Two different worlds. Similar outcomes. How did this happen?

. . .

What kind of country do you want to live in? A fair country. A decent country. A cohesive country. A country whose leaders don’t accelerate the forces of change purely for their own profit and amusement. A country you might recognize when you’re old. A country that listens to young people who don’t live in Brooklyn. A country where you can make a solid living outside of the big cities. A country where Lewiston, Maine seems almost as important as the west side of Los Angeles. A country where environmentalism means getting outside and picking up the trash. A clean, orderly, stable country that respects itself. And above all, a country where normal people with an average education who grew up no place special can get married, and have happy kids, and repeat unto the generations. A country that actually cares about families, the building block of everything.

What will it take a get a country like that? Leaders who want it.

. . .

Socialism is a disaster. It doesn’t work. It’s what we should be working desperately to avoid. But socialism is exactly what we’re going to get, and soon, unless a group of responsible people in our political system reforms the American economy in a way that protects normal people.

If you want to put America first, you’ve got to put its families first.
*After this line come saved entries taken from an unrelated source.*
Relaxed structures from a DFT study of the gas-phase ligand exchange Pt(acac)2 + AlCl3 → Pt(acac)Cl + Al(acac)Cl2; acac: acetylacetonate

They can include metastable forms and fragments. Learned potentials proposed many of the starting structures.

A free molecule (10 C, 14 H, 4 O and 1 Pt atoms, singlet), relaxed in ωB97X-D3(BJ):
29
pbc="F F F"
Pt 0 -0.001 0
C 1.803 0.298 3.843
H 2.532 -0.327 4.374
H 2.201 1.319 3.739
H 0.877 0.367 4.434
C 1.473 -0.242 2.473
O 0.628 0.461 1.829
C 2.089 -1.422 2.025
H 2.792 -1.901 2.707
C 1.885 -2.045 0.782
C 2.629 -3.316 0.453
H 3.223 -3.157 -0.46
H 3.29 -3.636 1.269
H 1.901 -4.112 0.236
O 1.109 -1.645 -0.146
C -2.627 3.316 -0.453
H -3.224 3.158 0.458
H -3.285 3.64 -1.27
H -1.897 4.111 -0.233
C -1.885 2.045 -0.782
O -1.11 1.644 0.146
C -2.089 1.423 -2.025
H -2.791 1.902 -2.707
C -1.474 0.241 -2.473
C -1.805 -0.299 -3.843
H -2.204 -1.319 -3.739
H -0.879 -0.367 -4.434
H -2.534 0.327 -4.374
O -0.63 -0.463 -1.83

A free molecule (5 C, 1 Cl, 7 H, 2 O and 1 Pt atoms, singlet), relaxed in ωB97X-D3(BJ):
16
pbc="F F F"
Pt -0.575 -2.048 -0.909
C 1.786 1.149 -1.449
H 2.553 0.95 -2.209
H 1.173 2.021 -1.724
H 2.254 1.368 -0.475
C 0.915 -0.035 -1.251
O 1.146 -1.147 -1.756
C -0.34 -0.125 -0.426
H -1.166 0.49 -0.82
C -0.116 0.085 1.061
C -1.326 -0.004 1.953
H -1.093 0.431 2.934
H -2.195 0.493 1.498
H -1.594 -1.065 2.071
O 1.004 0.293 1.487
Cl -2.425 -2.857 0.016

The products' complex (1 Al, 10 C, 3 Cl, 14 H, 4 O and 1 Pt atoms, singlet), relaxed in ωB97X-D3(BJ):
33
pbc="F F F"
Pt -0.306 -1.541 -0.46
C -3.251 -4.581 0.017
H -3.501 -5.48 -0.561
H -2.999 -4.866 1.05
H -4.129 -3.919 0.064
C -2.094 -3.821 -0.579
O -1.78 -2.769 0.072
C -1.472 -4.293 -1.744
H -1.866 -5.211 -2.179
C -0.386 -3.692 -2.4
C 0.18 -4.32 -3.648
H -0.347 -5.241 -3.926
H 1.246 -4.539 -3.487
H 0.115 -3.595 -4.474
O 0.211 -2.622 -2.047
C -0.387 4.26 3.48
H -1.424 4.448 3.16
H -0.428 3.545 4.316
H 0.073 5.199 3.814
C 0.358 3.632 2.337
O -0.098 2.508 1.933
C 1.488 4.249 1.78
H 1.824 5.206 2.176
C 2.237 3.623 0.778
C 3.502 4.236 0.252
H 3.752 5.178 0.756
H 3.384 4.414 -0.829
H 4.325 3.516 0.375
O 1.917 2.495 0.255
Al 0.304 1.63 0.357
Cl -1.025 2.522 -1.039
Cl -0.767 -0.16 1.321
Cl 1.346 -0.013 -0.918

The reactants' complex (1 Al, 10 C, 3 Cl, 14 H, 4 O and 1 Pt atoms, singlet), relaxed in ωB97X-D3(BJ):
33
pbc="F F F"
Pt 0.055 0.262 0.334
C 2.208 0.764 3.935
H 2.951 0.142 4.449
H 2.637 1.758 3.734
H 1.333 0.909 4.587
C 1.755 0.152 2.635
O 0.887 0.86 2.013
C 2.281 -1.079 2.221
H 2.992 -1.562 2.89
C 1.992 -1.741 1.015
C 2.612 -3.073 0.7
H 3.028 -3.052 -0.317
H 3.388 -3.354 1.423
H 1.809 -3.827 0.707
O 1.206 -1.311 0.107
C -2.538 3.598 -0.324
H -3.602 3.36 -0.484
H -2.261 4.374 -1.053
H -2.394 3.968 0.699
C -1.719 2.359 -0.549
O -1.144 1.874 0.455
C -1.649 1.832 -1.889
H -2.013 2.487 -2.682
C -1.269 0.574 -2.262
C -1.267 0.126 -3.689
H -1.987 -0.694 -3.827
H -0.269 -0.267 -3.935
H -1.525 0.952 -4.364
O -0.865 -0.349 -1.382
Al -1.474 -2.128 -1.291
Cl -1.502 -2.749 0.73
Cl -3.468 -1.952 -2.018
Cl -0.188 -3.214 -2.569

There’s much more at the link – or you can just watch the video below for his full presentation.  Highly recommended reading and/or viewing.

Mr. Carlson’s recent book, “Ship of Fools“, is in many ways an expanded version of his comments above.  It makes for sobering reading.

Regardless of one’s personal politics, I think we can all benefit from sober, careful reflection about what Mr. Carlson has to say.  We may not agree with all of it, but he’s offered a serious and (IMHO) even-handed analysis of what got us into this mess, and a way to get out of it.  Unless we listen to people like him, on both sides of the political aisle, I’d say we’re riding for a fall, collectively and individually, in these formerly United States.

The greatest tragedy of this situation, IMHO, is that the US education system has been so deliberately, systematically dumbed down over the past half-century that most of its graduates are no longer capable of independent thought.  They haven’t been taught how to think – only how (and what) to feel about a problem or situation.  There’s no way out of this mess through feelings.  It can only be solved by thinking it through, analyzing its causes, coming up with workable solutions, and implementing them.  None of those things involve feelings at all – only facts . . . yet facts are precisely what most of this country’s people (including many of our politicians) are refusing to face.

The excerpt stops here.